The cable network will screen 20 episodes of the show. According to Variety, the deal is a lucrative one for Craig.
The actor has yet to confirm whether he’ll return to play James Bond. Purity will mark his first major television series since the BBC epic Our Friends in the North in 1996 – and his first stateside show.
Todd Field (In the Bedroom, Little Children) will write and direct all 20 episodes. Oscar winner Scott Rudin (The Grand Budapest Hotel, The Social Network, Moneyball) is the producer.
Franzen’s novel received great acclaim upon its publication last year, with the Guardian’s reviewer hailing its “delicious observations about contemporary life [and] the breathtaking scope of its ambition”. Its plot includes the titular character’s search for her father and her connection with the boss of a WikiLeaks-esque site.
Showtime president and CEO David Nevins praised Franzen’s book as “an epic American novel that pulses with the energy of a psychological thriller … Purity promises to be the kind of taut, long-form, serialized storytelling that is the best of premium television, and is precisely what we at Showtime aspire to deliver.”
As for returning to the Bond franchise, Craig said during the press rounds for Spectre that he’d had enough, and would “rather slash my wrists” than play the role for a fifth time. “If I did another Bond movie, it would only be for the money,” he told Time Out.
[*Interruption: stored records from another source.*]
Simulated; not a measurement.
{"formula": "KAgThCl6", "space_group": "P-31c", "property": "spin–orbit splittings at the band edges", "method": {"name": "r²SCAN with spin–orbit coupling", "program": "dft", "known_error": "In our tests on 11 semiconductors with no atom heavier than tellurium, r²SCAN's split-off energies were typically 5% under the measured ones (in Carrier and Wei, arXiv:cond-mat/0403409), while its gaps are usually too narrow, and its spin splittings have had only one test against measurement (Sakano et al., arXiv:1205.3005)."}, "notes": ["The bands, and so the gap, were made self-consistent with spin–orbit coupling, with no atom moved.", "The crystal has an inversion, which with time reversal keeps every level twofold, so no band's spins are split.", "Coordinates of k are in the reciprocal axes of the conventional cell.", "The remaining notes are on the crystal's structure and ground state.", "Another structure of this formula, one from our own calculations in space group P-3, lies 55 meV per atom below the crystal.", "r²SCAN+rVV10 puts Cu's and Ag's filled d levels too high, so such a compound's gap is typically 1 to 2 eV too narrow, and can close.", "With spin–orbit coupling a gap in r²SCAN+rVV10 is usually too narrow, so it needn't be nearer the real one than the gap without."], "structure": {"cell": {"a": 6.924, "c": 13.475}, "sites": [["K", "2b", 0, 0, 0], ["Ag", "2c", "1/3", "2/3", 0.25], ["Th", "2d", "2/3", "1/3", 0.25], ["Cl", "12i", 0.0058, 0.3624, 0.6335]], "relaxed_in": "r²SCAN+rVV10", "starting_structure": "a calculated one from the Alexandria database"}, "values": {"r²SCAN_gap_without_the_coupling_eV": 3.94, "r²SCAN_gap_with_the_coupling_eV": 3.82, "valence_top_at": "near k = (0.67, −0.33, 0.33)", "conduction_bottom_at": "Γ", "valence_spin_splitting_meV": 0, "valence_spin_splitting_coefficient_α_eV_Å": 0, "conduction_spin_splitting_meV": 0, "conduction_spin_splitting_coefficient_α_eV_Å": 0}, "ground_state": {"method": "r²SCAN+rVV10", "program": "dft", "energy_above_hull_meV_per_atom": 63, "magnetic_order": "none"}, "notes_on_the_results": {"notes": ["Without the coupling, neither edge is a threefold level that lies clear of the other bands, so no split-off energy is given."]}, "run_times": {"this_property": ["r²SCAN single point, 2 runs (18 atoms): 17 s (32 k-points) and 22 s (75 k-points) on 4 vCPUs (Intel Xeon).", "r²SCAN single point with band energies (18 atoms, 32 k-points, bands at 29 k-points): 14 s on 16 vCPUs (Intel Xeon).", "r²SCAN single point with band energies (18 atoms, 32 k-points, bands at 8 k-points): 16 s on 4 vCPUs (Intel Xeon).", "r²SCAN+SOC single point with band energies (18 atoms, 32 k-points, with a search for the band edges over many further k-points): 24 s on 16 vCPUs (Intel Xeon).", "Together these used 14 vCPU-minutes."]}}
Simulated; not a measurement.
{"series": "Adsorption of Si(nPr)(OMe)3 on metals with adsorbed O", "what_changes": "the metal, with its usual cover of O", "about": "These values are gathered from the members' own records, and the series may have further members that aren't given here. A pair of members is compared in the methods that have both. The methods disagree on it if two put it in opposite orders, each by more than any stated margin, and it's otherwise too close to tell if one is within that margin. Signs are counted likewise. A percentage is null where the mean size is within the margin. Agreement between methods doesn't show that they're right.", "quantities": [{"quantity": "adsorption energy, in eV", "methods_and_checks": ["Plane-wave PAW DFT, with one adsorbate in a periodic slab's cell. A learned potential proposed the poses, r²SCAN+rVV10 relaxed the best, and the other functionals took its lowest structure, which they relaxed again on metals and left as it was elsewhere, so another form may be lower in them. Each value is for the lowest structure found in which the adsorbate stays whole, counted from the clean slab and the free adsorbate, and is negative for binding. A member that reacted in every start has no such value, and is missing. Reactions weren't searched for and no barrier was calculated, so a member with no remark on a lower product may be only metastable too. Members can also differ in their cell, as each one's coverage shows, and unlike surfaces in their slab's thickness and in how fully they're ended."], "members": [{"member": "Mo(110), with half a layer of O in threefold hollows (2×1)", "note": "0.6 per nm²; O bonded to the surface's Mo at 2.42 Å; its class is unchecked against measurements", "r²SCAN+rVV10": -1.79, "rev-vdW-DF2": -1.48, "vdW-DF2": -1.21}, {"member": "Ru(0001), with a quarter layer of O in hcp hollows (2×2)", "note": "0.6 per nm²; O bonded to the surface's Ru at 2.33 Å; its class is unchecked against measurements", "r²SCAN+rVV10": -1.67, "rev-vdW-DF2": -1.3, "vdW-DF2": -1.02}, {"member": "W(110), with half a layer of O in threefold hollows (2×1)", "note": "0.6 per nm²; O bonded to the surface's W at 2.39 Å; its class is unchecked against measurements", "r²SCAN+rVV10": -1.64, "rev-vdW-DF2": -1.34, "vdW-DF2": -1.07}], "agreement": {"margin": 0.05, "all methods": {"on_each_member's_sign": {"agree": 3, "disagree": 0}, "on_each_pair's_order": {"agree": 2, "disagree": 0, "too_close_to_tell": 1}}, "rev-vdW-DF2 against r²SCAN+rVV10": {"on_each_member's_sign": {"agree": 3, "disagree": 0}, "on_each_pair's_order": {"agree": 2, "disagree": 0, "too_close_to_tell": 1}, "mean_difference": 0.327, "mean_absolute_difference_as_percent_of_the_mean_size": 19.2, "mean_absolute_difference_in_changes_between_members_as_percent_of_their_mean_size": 46.7}, "vdW-DF2 against r²SCAN+rVV10": {"on_each_member's_sign": {"agree": 3, "disagree": 0}, "on_each_pair's_order": {"agree": 2, "disagree": 0, "too_close_to_tell": 1}, "mean_difference": 0.6, "mean_absolute_difference_as_percent_of_the_mean_size": 35.3, "mean_absolute_difference_in_changes_between_members_as_percent_of_their_mean_size": 53.3}}}]}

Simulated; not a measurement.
{"formula": "Sr2CrF8", "space_group": "C2/m", "property": "band gap and magnetic moments under pressure", "method": {"name": "r²SCAN+U (U = 1 eV on Cr), from cells of slightly less and more volume with the shape and atoms relaxed, at 0 K", "program": "dft", "known_error": "In our tests of r²SCAN on nine mostly stiff crystals without moments, the gap's dE/d ln V was on average 1.0 eV from the measured one and its dE/dP 7 meV per GPa, though a soft crystal's error per GPa can be many times that, and those tests say nothing of a magnet's slopes."}, "notes": ["The remaining notes are on the crystal's structure and ground state.", "In our tests on five chlorides and bromides, the gap in r²SCAN with a U was up to 1.5 eV too narrow. We have tested no fluoride, whose gap may be several eV too narrow.", "r²SCAN+U can choose the wrong magnetic order, or give one to a crystal that really has none."], "caution": "Some of these results are doubtful; see the notes after them.", "structure": {"cell": {"a": 9.916, "b": 7.504, "c": 4.685, "beta": 110.28}, "sites": [["Sr", "4i", 0.3366, 0, 0.6396], ["Cr", "2a", 0, 0, 0], ["F", "4i", 0.1114, 0, 0.7732], ["F", "4i", 0.4062, 0, 0.1901], ["F", "8j", 0.12, 0.171, 0.2487]], "relaxed_in": "r²SCAN+U (U = 1 eV on Cr)", "starting_structure": "a calculated one from the Alexandria database"}, "values": {"gap_slope_with_pressure_meV_per_GPa": -4.4, "gap_slope_with_log_volume_eV": 0.27, "least_direct_gap_slope_with_log_volume_eV": 0.25, "log_moment_slope_with_log_volume": 0.07, "hydrostatic_bulk_modulus_GPa": 62.1}, "ground_state": {"method": "r²SCAN+U", "program": "dft", "energy_above_hull_meV_per_atom": 17, "band_gap_eV": 1.02, "magnetic_order": "ferromagnetic", "kind_of_order_is_decided_in_this_method": false}, "notes_on_the_results": {"notes": ["With 2% less and more volume (steps of 0.02 in ln V), and the shape and atoms relaxed, in the same magnetic order, the pressure changes by +1.32 and −1.17 GPa, which is a bulk modulus of 62.1 GPa. Each 1% of volume changes a by 0.32%, b by 0.44% and c by 0.28%, and the angles too.", "The r²SCAN+U gap changes by −5 meV when squeezed and by +5 meV when stretched, so dE/d ln V is 0.27 eV and dE/dP is −4.4 meV per GPa.", "The least direct gap changes by −5 meV when squeezed and by +5 meV when stretched, so its dE/d ln V is 0.25 eV and its dE/dP is −4.0 meV per GPa.", "The integral of the spin density's size, which is 0.21 μB per atom, changes by −0.14% when squeezed and by +0.13% when stretched, so d ln m/d ln V is 0.07. The net moment doesn't change.", "Its elastic constants didn't settle whether the structure is mechanically stable, and these results are for it with its symmetry kept.", "A slope of under 1 eV in the volume is within the method's error, so even its sign is unsure.", "The remaining notes are on the crystal's structure and ground state.", "The magnetic order is undecided, since the lowest states are too close to rank with confidence.", "The gap depends on the order: in r²SCAN+U and on the same k-points, another state, with opposed spins and no net moment, has a gap that is 0.14 eV wider."]}, "run_times": {"this_property": ["r²SCAN+U relaxation in a fixed cell, 7 runs (11 atoms, 256 k-points, spin-polarised): from 18 s (2 steps) to 29 s (5 steps) on 16 vCPUs, summing to 2.9 min.", "r²SCAN+U single point with band energies, 3 runs (11 atoms, 256 k-points, spin-polarised): from 12 s (bands at 68 k-points) to 15 s (bands at 72 k-points) on 16 vCPUs, summing to 42 s.", "Together these used 58 vCPU-minutes."]}}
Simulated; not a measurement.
{"formula": "VRuRhGa", "space_group": "F-43m", "property": "magnetocrystalline anisotropy and orbital moments", "method": {"name": "r²SCAN with spin–orbit coupling, by second variation with a local stand-in for r²SCAN's exchange–correlation kernel in the spins' response", "program": "dft", "known_error": "We haven't tested its orbital moments against measurements."}, "notes": ["Orbital moments are means over a site's atoms, within atomic spheres, in second variation, and positive where parallel to the atom's spin.", "The finest k-mesh has 729 points, with 43 empty bands and a smearing of 0.1 eV.", "The remaining notes are on the crystal's structure and ground state.", "r²SCAN can give a metal moments that are too large, or that the real one lacks, and can choose the wrong order."], "structure": {"cell": {"a": 5.994}, "sites": [["V", "4a", 0, 0, 0], ["Ru", "4c", 0.25, 0.25, 0.25], ["Rh", "4d", 0.75, 0.75, 0.75], ["Ga", "4b", 0.5, 0.5, 0.5]], "relaxed_in": "r²SCAN", "starting_structure": "a calculated one from the Alexandria database"}, "values": {"anisotropy_constant_MJ_per_m3": null, "spin_magnetisation_T": 0.21, "orbital_moments_μB": {"spins along a": {"V": -0.003, "Ru": 0.015, "Rh": -0.012}}}, "ground_state": {"method": "r²SCAN", "program": "dft", "energy_above_hull_meV_per_atom": 49, "magnetic_order": "ferromagnetic"}, "notes_on_the_results": {"notes": ["Spin–orbit coupling is added to the collinear state by second variation. In r²SCAN the spin moments within atomic spheres are V 0.99, Ru −0.15, Rh 0.07 μB.", "The crystal and its order are cubic, so to second order in the coupling no direction is favoured. The fourth-order constant that is left isn't calculated. In a metal it is usually some hundredths of a MJ/m³, but can be much more where an atom has a large orbital moment."]}, "run_times": {"this_property": ["r²SCAN single point with force-theorem magnetic anisotropy (4 atoms, 9×9×9 k-mesh, spin-polarised): 22 s on 4 vCPUs (AMD EPYC)."]}}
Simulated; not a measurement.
{"formula": "Sc3Au2Ga", "space_group": "P4/mmm", "property": "orbital make-up of the electronic states", "method": {"name": "r²SCAN, with Löwdin's projections of the states", "program": "our DFT code", "known_error": "In our tests on 61 crystals, our DFT code and VASP agreed within 0.05 eV on a centre and 1 point on a share nine times in ten, but another choice of orbitals often changes a share by 10 to 60% of itself, and typically moves a centre by 0.1 eV, or by 0.3 for an early metal's d and 0.7 for a metal's p."}, "notes": ["Our DFT code projects the states on free atoms' orbitals, made orthogonal by Löwdin's method, and our own script averages over energy, so counts and shares are approximate.", "A shell's centre is the mean energy of the middle 80% of its filled states, over all its element's atoms, and its marks are the means around their 10% and 90% points. Its count includes its share of the bonds, so a formally empty shell has one too.", "Energies are from the Fermi level, and states are counted down to −12 eV, or −17 for Sc 3d, Ga 4s and Ga 4p. A shell may have gaps between its marks, so its centre is a mean and needn't be a level. Weight in a distant band can pull a mark far out, and the centre too.", "Densities of states are of both spins, and are converged to about 5%, except beside narrow peaks and in dips. Those at the Fermi level are averaged over about 0.1 eV, so beside a steep edge they take in its tail.", "The rest of the states lies in shells that aren't named, such as most elements' outer s, or in no orbital, as between the atoms. Most metals' empty p shells aren't projected on, so their neighbours' counts and shares take in part of that weight.", "The d shell of Sc is wide enough to take in part of the neighbours' states, so its weight in the filled states and at the Fermi level can be too high.", "These states are calculated without spin–orbit coupling, which would split Au 5d."], "values": {"filled_shells": {"Sc 3d": {"electrons_per_atom": 1.9, "centre_eV": -2.32, "lower_mark_eV": -5.9, "upper_mark_eV": -0.3}, "Au 5d": {"electrons_per_atom": 9.6, "centre_eV": -5.24, "lower_mark_eV": -6.0, "upper_mark_eV": -4.2}, "Ga 4s": {"electrons_per_atom": 1.3, "centre_eV": -6.66, "lower_mark_eV": -8.5, "upper_mark_eV": -3.3}, "Ga 4p": {"electrons_per_atom": 2.6, "centre_eV": -2.56, "lower_mark_eV": -6.2, "upper_mark_eV": -0.7}}, "states_at_the_fermi_level_per_eV_per_atom": 0.56, "mean_states_per_eV_per_atom_in_ranges_from_the_fermi_level": {"−1.5 to 0 eV": 0.54, "−0.3 to 0 eV": 0.53, "0 to 0.3 eV": 0.6, "0 to 1.5 eV": 1.11}, "shares_at_the_fermi_level_percent": {"Sc 3d": 68, "Ga 4p": 6, "Au 5d": 6, "Ga 4s": 1, "the rest": 20}, "states_at_the_fermi_level_per_eV_per_atom_of_its_element": {"Sc 3d": 0.76, "Au 5d": 0.093, "Ga 4s": 0.026, "Ga 4p": 0.19}}, "structure": {"cell": {"a": 3.367, "c": 10.145}, "sites": [["Sc", "1a", 0, 0, 0], ["Sc", "2g", 0, 0, 0.3355], ["Au", "2h", 0.5, 0.5, 0.1742], ["Ga", "1d", 0.5, 0.5, 0.5]], "relaxed_in": "r²SCAN", "starting_structure": "a calculated one from the Open Quantum Materials Database"}, "ground_state": {"method": "r²SCAN", "program": "our DFT code", "energy_above_hull_meV_per_atom": 10, "magnetic_order": "none"}, "notes_on_the_results": {"notes": ["Within 1.5 eV of the Fermi level the density of states, per eV and atom and averaged over about 0.1 eV, is highest (1.57) at +1.05 eV. Within 1.5 eV of the Fermi level it is lowest (0.43) at the lower end of that range."]}, "run_times": {"this_property": ["Our DFT code, r²SCAN single point with density of states (6 atoms, 484 k-points, 2,800-point k-mesh for the density of states): 34 s on 4 vCPUs (AMD EPYC)."]}}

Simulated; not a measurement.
{"formula": "BaMg5Ge2", "space_group": "Immm", "property": "Bader charges", "method": {"name": "r²SCAN, with Bader's analysis of the density", "program": "our DFT code", "known_error": "In our tests on over 100 crystals, our DFT code's and VASP's mean charges of an element differed by 0.01 e in the median, and by about 0.3 e at most, in perchlorates, where our DFT code's match a calculation with all the electrons."}, "notes": ["A Bader charge is not an oxidation state: in a salt it's usually smaller, and in an alloy it also counts how the atoms share the space.", "Our own script averages the atoms' charges, and gives any maximum of the density on a bond between two like atoms of a non-metal or metalloid to those atoms.", "Electrons between the atoms, as in an electride, count as an atom's unless the density has a maximum there."], "caution": "Some of these results are doubtful; see the notes after them.", "structure": {"cell": {"a": 4.401, "b": 8.099, "c": 10.891}, "sites": [["Ba", "2a", 0, 0, 0], ["Mg", "2d", 0.5, 0, 0.5], ["Mg", "8l", 0, 0.1838, 0.3488], ["Ge", "4j", 0.5, 0, 0.2485]], "relaxed_in": "r²SCAN", "starting_structure": "a calculated one from the Alexandria database"}, "values": {"mean_charges_e": {"Ba": 1.15, "Mg": null, "Ge": -3.11}, "mean_basin_volumes_Å3": {"Ba": 30.1, "Mg": 11.8, "Ge": 49.0}, "electrons_outside_the_atoms_per_formula_unit": null}, "ground_state": {"method": "r²SCAN", "program": "our DFT code", "energy_above_hull_meV_per_atom": 27, "magnetic_order": "none"}, "notes_on_the_results": {"notes": ["The density has maxima away from the nuclei, whose 0.61 electrons per formula unit belong to no atom.", "Some are so faint that a small change of the density could remove them. Mg has +1.14 e with them and about +1.01 without, so its charge is not settled.", "The basins leave out 4% of the cell, where the density is under 0.001 electrons per bohr³ or belongs to no atom."]}, "run_times": {"this_property": ["Our DFT code, r²SCAN single point with Bader charges (8 atoms, 540 k-points): 25 s on 4 vCPUs (AMD EPYC)."]}}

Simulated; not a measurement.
{"formula": "Sc2PdCu", "space_group": "P4/mmm", "property": "surface energy and work function", "of": {"face": "(0 0 1)", "terminations": ["Sc, with Cu at 1.60 Å beneath it as cut", "Pd, with Sc at 1.67 Å beneath it as cut"]}, "method": {"name": "r²SCAN on a slab", "program": "dft", "known_error": "In our r²SCAN tests, work functions were 0.2 eV too low on average and up to 0.7 (37 faces of 16 crystals), and five elements' mean surface energies within 21% of measurement; compounds' are untested."}, "notes": ["The surface stress is rough: in our test on one face of a metal, it went from 0.8 to 1.9 N/m with the mesh and the thickness.", "The cut breaks 37.5 Sc–Pd (2.85 Å), 9.4 Pd–Cu (3.27 Å) and 9.4 Sc–Sc (3.33 Å) bonds per nm², for the two new faces together.", "The slab's two sides differ, so its energy and stress are their means, and any pair of numbers is in the order of the terminations.", "The slab is bare and stoichiometric. A learned potential (PET-OMat) chose its cut and starting positions, from which r²SCAN relaxed it, with its middle held. A reconstruction may have been missed, and no other thickness was tried."], "structure": {"cell": {"a": 3.265, "c": 6.534}, "sites": [["Sc", "2g", 0, 0, 0.2548], ["Pd", "1c", 0.5, 0.5, 0], ["Cu", "1d", 0.5, 0.5, 0.5]], "relaxed_in": "r²SCAN", "starting_structure": "a calculated one from the Alexandria database", "slab": {"atoms": 8, "thickness_A": 13.1, "surface_cell": {"a": 3.26, "b": 3.26, "gamma": 90.0}}}, "values": {"mean_surface_energy_J_per_m2": 1.63, "work_function_eV": [3.55, 4.34], "mean_tensile_surface_stress_averaged_over_directions_N_per_m": 0.8, "outer_atoms_move_out_from_slab_middle_A": [{"Sc": -0.07}, {"Pd": -0.26}]}, "ground_state": {"method": "r²SCAN", "program": "dft", "energy_above_hull_meV_per_atom": 2, "magnetic_order": "none"}, "notes_on_the_results": {"notes": ["Another cut of this face gives 1.73 J/m², as the mean of its two sides.", "Another cut of this face gives 1.62 J/m²."]}, "run_times": {"this_property": ["The learned potential PET-OMat, first guess at the structure, which DFT may not use (4 atoms): 9 s on 4 vCPUs (AMD EPYC).", "The learned potential PET-OMat, screening and relaxations of candidate slabs, 4 runs (at most 112 atoms): from 22 s (1 face) to 2.0 min (14 faces) on 16 vCPUs (AMD EPYC), summing to 3.4 min.", "r²SCAN relaxation in a fixed cell, 4 runs (cell with vacuum, 4 steps): from 25 s (16 atoms, 72 k-points) to 78 s (40 atoms, 36 k-points) on 16 vCPUs (Intel Xeon), summing to 3.3 min.", "r²SCAN relaxation in a fixed cell, 2 runs (8 atoms, 144 k-points, cell with vacuum): 50 s (4 steps) and 57 s (5 steps) on 4 vCPUs (Intel Xeon).", "r²SCAN single point, 5 runs: from 11 s (8 atoms, 1,530 k-points) to 1.9 min (28 atoms, 102 k-points, cell with vacuum) on 16 vCPUs, summing to 5.2 min.", "r²SCAN single point, 6 runs: from 25 s (4 atoms, 2,890 k-points) to 59 s (8 atoms, 1,700 k-points) on 4 vCPUs (Intel Xeon), summing to 4.5 min.", "Together these used 3.6 vCPU-hours.", "These runs were for 6 cuts of its faces together."]}}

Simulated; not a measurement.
{"formula": "La6CoPtIn2", "space_group": "P-1", "property": "magnetic ground state among collinear orders", "method": {"name": "r²SCAN", "program": "dft", "known_error": "On metals of V to Ni other than oxides and halides in our tests, it told rightly whether a magnet has a net moment or is an antiferromagnet in 82 of 96, made strong magnets' net moments 14% too large on average, and gave moments to 13 of 22 that have no magnetic order. Its competing phases and elements may have used any of our builds. Put on one zero, their energies agreed within 0.13 meV per atom in nine of ten, but about one magnetic run in fifty ended in another state."}, "notes": ["The values leave out spin–orbit coupling.", "r²SCAN puts the magnetic metals Cr, Fe and Co too low in energy beside many of their compounds, so one that has been made can seem unstable, most of all where that element is among its competing phases."], "caution": "Some of these results are doubtful; see the notes after them.", "values": {"magnetic_order": "none", "kind_of_order_is_decided_in_this_method": true, "net_moment_μB_per_formula_unit": 0.0}, "structure": {"cell": {"a": 7.531, "b": 7.665, "c": 7.847, "alpha": 121.5, "beta": 116.82, "gamma": 90.16}, "sites": [["La", "2i", 0.1696, 0.6932, 0.9052], ["La", "2i", 0.2543, 0.1702, 0.5012], ["La", "2i", 0.297, 0.2495, 0.078], ["Co", "1a", 0, 0, 0], ["Pt", "1e", 0.5, 0.5, 0], ["In", "2i", 0.2602, 0.745, 0.5177]], "relaxed_in": "r²SCAN", "starting_structure": "a calculated one from the Alexandria database"}, "ground_state": {"method": "r²SCAN", "program": "dft", "energy_above_hull_meV_per_atom": 98}, "notes_on_the_results": {"notes": ["The crystal's relaxation moved far from the starting structure.", "No lower state came from starting with parallel or opposed spins."]}}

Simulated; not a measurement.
{"formula": "Sr3OTe2", "space_group": "C2/c", "property": "band gap under pressure", "method": {"name": "r²SCAN+rVV10, from cells of slightly less and more volume with the shape and atoms relaxed, at 0 K", "program": "dft", "known_error": "In our tests of r²SCAN on nine mostly stiff crystals without moments, the gap's dE/d ln V was on average 1.0 eV from the measured one and its dE/dP 7 meV per GPa, though a soft crystal's error per GPa can be many times that."}, "notes": ["The slopes leave out spin–orbit coupling, which can change them.", "The remaining notes are on the crystal's structure and ground state.", "The gap in r²SCAN+rVV10 is typically 20 to 30% too narrow, by our tests.", "With spin–orbit coupling a gap in r²SCAN+rVV10 is usually too narrow, so it needn't be nearer the real one than the gap without."], "caution": "The crystal's structure or ground state is in some doubt; see the notes after the results.", "values": {"gap_slope_with_pressure_meV_per_GPa": -35.0, "gap_slope_with_log_volume_eV": 1.36, "least_direct_gap_slope_with_log_volume_eV": 1.36, "hydrostatic_bulk_modulus_GPa": 38.8}, "structure": {"cell": {"a": 6.952, "b": 13.97, "c": 15.611, "beta": 93.66}, "sites": [["Sr", "4e", 0, 0, 0.25], ["Sr", "4e", 0, 0.4097, 0.25], ["Sr", "8f", 0.1991, 0.3351, 0.8656], ["Sr", "8f", 0.2405, 0.0954, 0.5403], ["O", "8f", 0.228, 0.4998, 0.836], ["Te", "8f", 0.2202, 0.2024, 0.3452], ["Te", "8f", 0.243, 0.1044, 0.9266]], "relaxed_in": "r²SCAN+rVV10", "starting_structure": "a calculated one from the Alexandria database"}, "ground_state": {"method": "r²SCAN+rVV10", "program": "dft", "energy_above_hull_meV_per_atom": 53, "band_gap_eV": 2.84, "band_gap_with_spin_orbit_eV": 2.63, "magnetic_order": "none"}, "notes_on_the_results": {"notes": ["With 2% less and more volume (steps of 0.02 in ln V), and the shape and atoms relaxed, the pressure changes by +0.81 and −0.74 GPa, which is a bulk modulus of 38.8 GPa. Each 1% of volume changes a by 0.44%, b by 0.32% and c by 0.24%, and the angles too.", "The r²SCAN+rVV10 gap changes by −28 meV when squeezed and by +27 meV when stretched, so dE/d ln V is 1.36 eV and dE/dP is −35.0 meV per GPa.", "The gap stays direct, so the least direct gap has nearly the same slope.", "The remaining notes are on the crystal's structure and ground state.", "The ground state's band edges weren't searched for again with spin–orbit coupling, so its gap with that may be too wide."]}, "run_times": {"this_property": ["r²SCAN+rVV10 relaxation in a fixed cell, 7 runs (24 atoms, 75 k-points): from 26 s to 89 s (both of those: 3 steps) on 16 vCPUs, summing to 5.3 min.", "r²SCAN+rVV10 single point with band energies, 3 runs (24 atoms, 16 k-points): from 15 s (bands at 22 k-points) to 34 s (bands at 30 k-points) on 16 vCPUs, summing to 70 s.", "Together these used 1.7 vCPU-hours."]}}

Production on Purity begins in 2017. No premiere date has been set for the series, which will air over the course of two-year period.
Franzen’s 2001 novel The Corrections came near to being adapted for the small screen as well, with film-maker Noah Baumbach (Frances Ha) tapped to direct a cast that included Maggie Gyllenhaal and Ewan McGregor. HBO, however, reportedly passed on the project in 2012, after part of the pilot had been shot.